Does this holy "directory caching" function really work in a Windows client setup?

 

Another question is that by using a black-box file server, the system will decide which physical HDD to hold which file/folder. I have many BD ripped in BDMV folder. The movie is composted in many small TS files. If those TS files are distributed to different physical HDDs, then in the middle of a movie it may need to wait for a HDD to spin-up to continue. Or the system is smart enough to place a BDMV folder always on a single HDD?

 

Thanks in advance.

 

PS: from reading topics on "directory caching", I understand the function is limited by RAM, but RAM is very cheap these day. I can use 16G or even 32G RAM if that is needed for a complete "directory caching" functioning...

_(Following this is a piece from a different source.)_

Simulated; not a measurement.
{"formula": "Ba2PdF6", "space_group": "Cmce", "property": "surface energy and band edges", "of": {"face": "(1 0 1)", "termination": "F, with Ba at 0.47 Å, F at 0.96 Å and PdF2 at 1.40 Å beneath it as cut"}, "method": {"name": "r²SCAN on a slab", "program": "dft"}, "notes": ["The cut parts a slightly buckled plane of atoms, and a face that ends in the whole plane can have very different values.", "The cut breaks 14.2 Ba–F (2.65 to 2.69 Å) bonds per nm², for the two new faces together.", "The slab is bare and stoichiometric. A learned potential (PET-OMat) chose its cut and starting positions, from which r²SCAN relaxed it.", "The remaining notes are on the crystal's structure and ground state.", "In our tests on compounds of Rh, Ir, Pd, Pt or Au with oxygen or a halogen, the gap in r²SCAN was typically 30 to 50% narrower than HSE06's, which may itself be too wide."], "caution": "Some of these results are doubtful; see the notes after them.", "values": {"surface_energy_J_per_m2": null, "ionisation_energy_eV": null, "electron_affinity_eV": null}, "structure": {"cell": {"a": 17.09, "b": 6.199, "c": 6.193}, "sites": [["Ba", "8d", 0.3396, 0, 0], ["Pd", "4a", 0, 0, 0], ["F", "8e", 0.25, 0.244, 0.25], ["F", "16g", 0.0825, 0.1581, 0.8416]], "relaxed_in": "r²SCAN", "starting_structure": "a measured one from the Crystallography Open Database", "slab": {"atoms": 72, "thickness_A": 11.6, "surface_cell": {"a": 6.2, "b": 18.18, "gamma": 90.0}}}, "ground_state": {"method": "r²SCAN", "program": "dft", "energy_above_hull_meV_per_atom": 0, "magnetic_order": "none"}, "notes_on_the_results": {"notes": ["More than 3.5 Å below the face, neighbouring atoms move 0.8 Å against each other as the slab relaxes, so it may no longer be a piece of this crystal. So its figures are unreliable, and none is given as a value."], "on_the_method": {"known_error": "None applies, since it gives no value."}}, "run_times": {"this_property": ["The learned potential PET-OMat, first guess at the structure, which DFT may not use (18 atoms): 9 s on 4 vCPUs (Intel Xeon).", "The learned potential PET-OMat, screening and relaxations of candidate slabs, 3 runs (at most 128 atoms): from 65 s (1 face) to 6.0 min (13 faces) on 16 vCPUs (Intel Xeon), summing to 8.4 min.", "r²SCAN relaxation in a fixed cell, 4 runs (cell with vacuum): from 19 s (36 atoms, 9 k-points, 5 steps) to 68 s (72 atoms, 3 k-points, 12 steps) on 16 vCPUs (AMD EPYC), summing to 2.9 min.", "r²SCAN single point, 5 runs: from 17 s (18 atoms, 72 k-points) to 52 s (72 atoms, 8 k-points, cell with vacuum) on 16 vCPUs (AMD EPYC), summing to 2.6 min.", "r²SCAN single point, 3 runs: from 16 s (18 atoms, 48 k-points) to 27 s (36 atoms, 4 k-points, cell with vacuum) on 4 vCPUs (AMD EPYC), summing to 61 s.", "r²SCAN single point with band energies (54 atoms, 16 k-points, bands at 16 k-points, cell with vacuum): 55 s on 16 vCPUs (AMD EPYC).", "r²SCAN single point with band energies, 2 runs (18 atoms, bands at 1 k-point): 12 s (24 k-points) and 13 s (36 k-points) on 4 vCPUs (AMD EPYC).", "HSE06 single point with band energies (18 atoms, 36 k-points, bands at 1 k-point): 22 s on 16 vCPUs (AMD EPYC).", "HSE06 single point (36 atoms, 4 k-points, cell with vacuum): 4.4 min on 16 vCPUs (AMD EPYC).", "Together these used 5.3 vCPU-hours.", "These runs were for 3 cuts of its faces together."]}}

Directory caching using the tool cache_dirs will work for most people.

 

People with hundreds of thousands of files may not see the benefit as there is a fixed hash table that holds only so many entries.

 

You can put more ram in your system, however the table is in low memory, and it seems as if it cannot exceed low memory.

 

As far as caching filenames and files that do not exist. It will work and windows will get the benefit of the cached directory data.

 

Most people receive a benefit from cache_dirs.

 

As far as keeping files together, that's what split level is for when defining user shares. You tell unRAID where to divide a directory between multiple hard drives. You can also write the files to a disk share thus having control on where you stage files. (This is how I do it).